In practice, I think what’s most likely to work here is a strong editor (or editors). You need an editor who maintains a forum where they, and contributors, can report on their experiences with scholarly journals, to inform people who want to know about good and bad forums to publish, review, edit, and read work in. “Good” and “bad” can be measured on a number of axes: how credible their review process is, how long their turnaround time is, how accommodating they are to open access and other reader concerns, and how reasonable or predatory their pricing or contracts are. All of these concerns are of potential interest to the scholarly community.

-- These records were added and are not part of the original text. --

crystal, symmetry, system, functional, remark, result
Al3AsS3, Pc, "(111) surface, from the bulk band edges", ML-r²SCAN+rVV10, -, ionisation energy 6.25 eV
monoclinic Sr2Ti3FeP5N9O2, P21, -, ML-r2SCAN, -, predicted band gap Eg 0.33 eV
"Ba3Nb2O8(01-15)/RbLuO2(0001) interface, coincidence cell 2", -, -, ML-r²SCAN+rVV10, this method failed a lab check, work of interfacial separation 0.30 J/m^2
amorphous Ga9Si5Se60Te26, -, -, ML-r²SCAN+D3, a learned potential made the glass, predicted energy gap excluding band tails 1.17 eV
trigonal Y2Sn3GeN6, P-31m, -, ML-r2SCAN, -, ΔEf -0.47 eV atom⁻¹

You need an editor who has the time and the obsession to keep up the forum; an editor who has a good sense of forum moderation (and can decide, for instance, when to require attribution of a post to a known academic, and when anonymous posts should be allowed; and be able to detect and deal with trolls, defamers, shills, and sock-puppets). You need an editor well-enough connected into the world of scholarship to attract a critical mass of reviews and reports from scholars. And an editor whose sponsor, if any, will back them up when they get heat. (Because, as we’ve seen over the last couple of years, anyone who poses a serious and credible threat to questionable publishers’ business is likely to get lawsuit threats, and possibly actual lawsuits.)

The better-known publisher-watch projects that I know of seem to be based on the strong-editor model, including Writer Beware (two dedicated editors, backed by SFWA), and, yes, Scholarly Open Access (one dedicated editor, supported by his library). While I have problems with the judgment of the latter’s editor in some important respects, his tenacity at investigating and reporting on questionable publishers, day in and day out, has had a lot to do with the visibility and attention his work has gotten. If others want to advance a different view of abusive publishers (open access or not), they’re probably going to need to be willing and able to put in at least as much effort.

(I am not volunteering here. I already have my own editorial obsessions that take quite enough of my time, thank you very much; and there are other professionals much more qualified than I to collect and assess relevant information on journals and publishers.)

While this is a big task, I don’t think it’s beyond the grasp of an editor, or a small group of editors, cultivating a larger community of contributors. When it comes down to it, the scope of scholarly publishing is quite a bit smaller than the scope of Amazon or Yelp. A few thousand reports a year could cover the ground pretty well, and there are a number of forums online now moderated by one person or a small team than handle that scale well.

It’s by no means certain that the right people, with the right backing, will show up for this. But it’s seems to me a real possibility, especially if there are enough people and institutions that would find the results of value.

Who is willing to step up to this? The Loon cannot either; a major project struck her on the back of the head recently (it hurt), so her time is if anything oversubscribed for the next year or so.